From 1993 to 2002, I had the honor of being the first, and still only, woman to serve as the United States Attorney for the Southern District of New York. In that role, I prosecuted a variety of criminals, from white-collar lawbreakers to mobsters to terrorists. It was an exciting and impactful job. One memorable impact came from outside of the courthouse and has carried over to my current job as chair of the Securities and Exchange Commission.

While U.S. attorney, I also served a term as the chair of the Attorney General's Advisory Committee under the first woman attorney general, Janet Reno. In that capacity, I attended the attorney general's weekly senior staff meetings, which were also attended by a very impressive array of presidential appointees. In these meetings, it was clear that the dynamic was different. For the very first time in my career, then almost 20 years, I was in a high-powered meeting where the women outnumbered the men. In that environment, the women were empowered and spoke up more and offered a number of breakthrough solutions. These meetings brought home to me that diversity contributes to high-quality decision-making and generating the best ideas.

Most public company boards still stand to benefit greatly from this reality. Companies that have proactively embraced diversity deserve to be recognized as leaders of the change that is not only the right thing to do, but also benefits their companies.

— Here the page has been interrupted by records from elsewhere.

Neural-network predictions for possibly hypothetical materials (not first-principles results)

Calculations on plutonium ditelluride (Pa3̄) with ML-r²SCAN yield a bulk modulus B_0 of 47.3 GPa.
Calculations on a (100) slab of Zr₅MnRu₄ (P4/mmm) with ML-r²SCAN yield a specific surface energy of 2.31 J/m^2.
With ML-r2SCAN+rVV10, we obtain for N2BrCl (C2/c) a m_h* of 2.22 mₑ.
Calculations on SrAgBiTe₃ (P2₁/m) with ML-HSE06 yield a predicted energy band gap of 1.36 eV.
With ML-r²SCAN, we obtain for dilute-limit Sn incorporation in face-centered cubic palladium an E_sol relative to the pure solute element of -2.04 eV.
With ML-r2SCAN+U+rVV10, we obtain for CrMo₇Br₁₆Cl₈ (Cm) a predicted energy band gap of 1.23 eV.
With ML-r²SCAN, we obtain for a (124) slab of Y₃MnFe₂C₆ (Amm2) a work function Φ of 3.21 eV.
Calculations on LaScO₃/BaSnO₃ (substrate: KNbO₃(001)) with an ML model of a dielectric-dependent hybrid + SOC (remark: this method failed a lab check) yield a barrier height for electrons going from LaScO₃ to BaSnO₃ of -3.27 eV.
Calculations on the (012) surface of Rb4MgMoN4 (I222) with ML-r²SCAN yield a VBM depth below vacuum of 1.68 eV.
Calculations on a (110) slab of strontium molybdate (I4₁/a) (from the bulk band edges) with ML-HSE06 yield a VBM depth below vacuum of 8.36 eV.
With ML-r2SCAN+rVV10, we obtain for the PrSF (001)/Ge₂Sb₂Te₅ (0001) interface (remark: this method failed a lab check) a work of separation per unit area of 0.32 J/m^2.
Calculations on the interface between amorphous TiO₂ and Ge with ML-r2SCAN with hybrid band edges (remark: a learned potential made the glass; this method failed a lab check) yield an electron injection barrier of 1.06 eV.
Calculations on a (210) slab of In₃Re₂N (P4₁32) with ML-r²SCAN yield a work function Φ of 4.20 eV.
Calculations on SrAc₂S₄ (I4̄2d) with ML-r²SCAN yield a predicted energy band gap of 2.98 eV.
Calculations on double-layer HfTe₂ with ML-r2SCAN+rVV10 (remark: this method failed a lab check) yield a separation energy per unit area of 0.310 J/m^2.
With ML-r2SCAN with HSE06's shift, we obtain for amorphous Al46Hf21Si20Ta13 oxide (remark: a learned potential made the glass; this method failed a lab check) a predicted optical gap E_opt from Tauc extrapolation of 5.28 eV.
Zr2AlInGa2Se7 (space group Cmc21) / ML-r2SCAN+rVV10 / mean electron mass 0.82 electron masses
InTlF$_{6}$ (space group #148) / ML-r2SCAN, without spin-orbit coupling / mean electron mass 0.54 electron masses
K$_{3}$DyP$_{2}$O$_{8}$ (space group #11) / ML-r2SCAN / mean electron mass 0.56 electron masses
Ba$_{6}$AsP$_{2}$N (space group #14) / ML-r2SCAN+rVV10 / mean electron mass 0.41 electron masses
Zn$_{2}$AcPN$_{4}$ (space group #121) / ML-r2SCAN / mean electron mass 0.31 electron masses
ScLaO$_{2}$Se (space group #63) / ML-r2SCAN / mean electron mass 1.19 electron masses
ScCsO$_{2}$ (space group #129) / ML-r2SCAN / mean electron mass 0.61 electron masses
C$_{10}$H$_{24}$Br$_{3}$HgN (space group #2) / ML-r2SCAN+rVV10 / mean electron mass 1.45 electron masses
PbAl$_{3}$CdAs$_{5}$ (space group #1) / ML-r2SCAN+rVV10 / mean electron mass 0.152 electron masses
V$_{3}$Sb$_{4}$P$_{9}$O$_{36}$ (space group #147) / ML-r2SCAN / mean electron mass 16.2 electron masses
ZrGa$_{5}$Y$_{3}$O$_{14}$ (space group #150) / ML-r2SCAN / mean electron mass 0.44 electron masses
Hg$_{2}$GaAlF$_{10}$ (space group #160) / ML-r2SCAN+rVV10 / mean electron mass 0.52 electron masses
Sn$_{3}$NaAs$_{3}$ (space group #62) / ML-r2SCAN+rVV10 / mean electron mass 0.30 electron masses
Al$_{4}$CdAs$_{4}$Se (space group #160) / ML-r2SCAN / mean electron mass 0.36 electron masses
(CO2)2(SO3) (space group P21) / ML-r2SCAN+rVV10 / mean electron mass 6.3 electron masses
GeSb$_{2}$O$_{6}$ (space group #60) / ML-r2SCAN+U / mean electron mass 0.56 electron masses
WTaCa$_{2}$O$_{6}$ (space group #14) / ML-r2SCAN / mean electron mass 1.19 electron masses
Ni2NbGaO6 (space group Pnma) / ML-r2SCAN+U / mean electron mass 4.0 electron masses
CdHgBe$_{2}$S$_{4}$ (space group #121) / ML-r2SCAN, without spin-orbit coupling, over all directions / mean electron mass 0.258 electron masses
YNaAs$_{2}$O$_{7}$ (space group #5) / ML-r2SCAN / mean electron mass 0.51 electron masses
As$_{2}$Se$_{2}$S (space group #62) / ML-r2SCAN, over all directions / mean electron mass 0.32 electron masses
MoK$_{3}$O$_{3}$N (space group #12) / ML-r2SCAN / mean electron mass 1.73 electron masses
C$_{20}$H$_{24}$N$_{2}$O$_{6}$Se$_{2}$ (space group #2) / ML-r2SCAN+rVV10 / mean electron mass 5.3 electron masses
Ba$_{2}$Te$_{3}$ (space group #12) / ML-r2SCAN+rVV10 / mean electron mass 0.39 electron masses
C4H8DyNO8 (space group P1) / ML-r2SCAN+rVV10 / mean electron mass 6.3 electron masses
(C3AsN3BrF7)(C3AsN3F8)3 (space group P1) / ML-r2SCAN, without spin-orbit coupling, over all directions / mean electron mass 16.9 electron masses
NiCuTlMnF$_{9}$ (space group #74) / ML-r2SCAN+U / mean electron mass 2.53 electron masses
H4RhO4 (space group C2/m) / ML-r2SCAN / mean electron mass 5.7 electron masses
Tl$_{2}$Cs$_{3}$Br$_{3}$F$_{2}$ (space group #139) / ML-r2SCAN+rVV10 / mean electron mass 0.58 electron masses
YLaN$_{2}$ (space group #62) / ML-r2SCAN / mean electron mass 0.48 electron masses
As3Mn3N5 (space group I-43m) / ML-r2SCAN / mean electron mass 1.33 electron masses
C$_{9}$H$_{10}$ClNO$_{2}$ (space group #2) / ML-r2SCAN+rVV10 / mean electron mass 6.4 electron masses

For many years now, several studies have shown that diversity in the boardroom is linked to better financial results for companies. The landmark 2012 study by the Credit Suisse Research Institute, for example, reported that, from 2005 to 2011, companies with women on the board had higher average returns on equity and higher net income growth. In 2014, the institute followed up with another study, which confirmed earlier findings that "greater gender diversity in companies' management improves their financial performance." In some cases, all it seems to take is one woman on the board for a company to see a difference. Between 2006 and 2015, companies with at least one woman on their board had an average return on equity of 14.1%, compared to only 11.2% for all-male boards.

Even with the mounting evidence of benefits, however, women made up only 26.9% of new directors last year and the numbers are even lower for minority directors. Companies can do so much better and the ability to effect immediate change lies with them.

While 98% of S&P 500 boards have at least one female director and 79% have at least one minority director, the total percentage of women on the boards of S&P 500 companies hovers at less than 20%, and the total percentage of minority directors at the largest 200 S&P 500 companies is 15%. And it is not a supply issue. There are many resources companies can use to seek out well-qualified women and minorities for their boards.

In July, a who's who of CEOs came out strongly in favor of pursuing more diverse boards. In an open letter, the group called for balancing the need for "wisdom and judgment ...with the need for fresh thinking and perspectives." And this past spring, the Business Roundtable, an association of CEOs whose member companies employ nearly 16 million people and have about $7 trillion in annual revenues, announced that it was prioritizing diversity in director searches. These are positive developments and more companies should follow suit.

At the SEC, we are working to do our part on the rulemaking front. At my direction, the SEC staff is now preparing a recommendation to the commission to amend our current diversity disclosure rule to require more specificity, including information on the race, gender and ethnicity of board members and nominees.

In the United States, government does not dictate who companies must hire or elect to boards--these and many other decisions are generally left to the business judgment of companies and their shareholders. Indeed, the ability of companies and shareholders to establish their preferred governance framework is a hallmark of our capital markets and long thought to be a source of their strength. The time is right to amplify that strength through board diversity. It is an easy business decision to make and the right thing to do.

Mary Jo White is chair of the Securities and Exchange Commission.